According to police, Salman had allegedly consumed a couple of drinks with friends at a bar in J W Marriot hotel at Juhu before he met with an accident on September 28, 2002, outside American Bakery. “I got up on hearing the shouts of “Bachao Bachao” and went down to the place where people had gathered with sticks and stones. I went near Salman. On seeing me, he said ‘Commander mujhe bachalijiye'(Commander save me from the people),” Fernandes told public prosecutor Jagannath Kenjralkar.
The witness said that he took Salman to the direction of his (actor’s) house. Fernandes said his wife asked the actor to sit in their car and go home. Salman then left for home in their car, the court was told. Fernandes said he was successful in pulling out the actor from the scene of mishap and advised him to go home. To another question, the witness said that the mob had become violent after the accident.

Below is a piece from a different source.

Computed values

- SrSi/β-Ga$_{2}$O$_{3}$(100): r2SCAN interfacial energy -3.31 J/m²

formula  symmetry  system  theory  paramagnetic Curie temperature θ_p from linear-response theory [K]  experimental value
Fe2O3  Ia-3  transition: Néel  r2SCAN+U linear response  -742  Fe2O3 (hematite, R-3c): Curie-Weiss temperature = -2000 K
Ba2CoO4  Pnma  -  r2SCAN linear response  -90  Ba2CoO4 (P21/c): Curie-Weiss temperature = -109 K (roughly, along a, from the magnetic susceptibility, on a single crystal)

After seeing the crowd armed with sticks and stones, I felt that Salman’s life was in danger. Police, however, had not arrived by that time and came after 10 to 15 minutes. A clean shaven Salman, attired in a navy blue shirt and jeans, had come to the court along with his bodyguard and two sisters, Alvira and Arpita.
Seven witnesses have so far deposed in Salman’s hit-and-run case. Of them, three persons, who were injured in the mishap, have identified the actor saying he had got down from the car which met with an accident on the ill-fated day. One witness told the court that the actor had come to ‘Rain Bar’ at a five-star hotel along with his friends (prior to the mishap) and he had served them drinks but he could not remember whether Salman had consumed alcohol.
The court deferred the trial to June 23 after hearing the prosecution and the defence lawyers. Police filed an application today seeking a direction to investigate into allegations of threat given on telephone to a witness by a lawyer. However, the court said it would not interfere and pass any order at this stage as police have already been asked to probe the matter.
The witness, Muslim Shaikh, had complained that he was allegedly threatened by lawyer MukeshPande on May 4 on his cellphone to go back on his version in lieu of a Rs. five lakh offer. However, the lawyer, in a statement to police, denied the allegations and produced cell phone records to show that he had not made any such call to the witness on that day. Advocate Pande is the same lawyer who had helped Shaikh get compensation from Salman on the orders of the Bombay High Court.
On December 5 last year, the court had ordered a fresh trial on the ground that the witnesses had not been examined in the context of aggravated charge of culpable homicide not amounting to murder, which was invoked against the actor midway through the case. The charge of culpable homicide not amounting to murder attracts a 10-year sentence. The actor had earlier been tried by a magistrate for a lesser offence of causing death by negligence, which entailed an imprisonment of two years.
The case, dragging on for over a decade, had taken a twist earlier this year when the magistrate, after examining 17 witnesses, held that the charge of culpable homicide not amounting to murder was made out against Salman and referred the matter to a sessions court, as cases under this offence are tried by a higher court.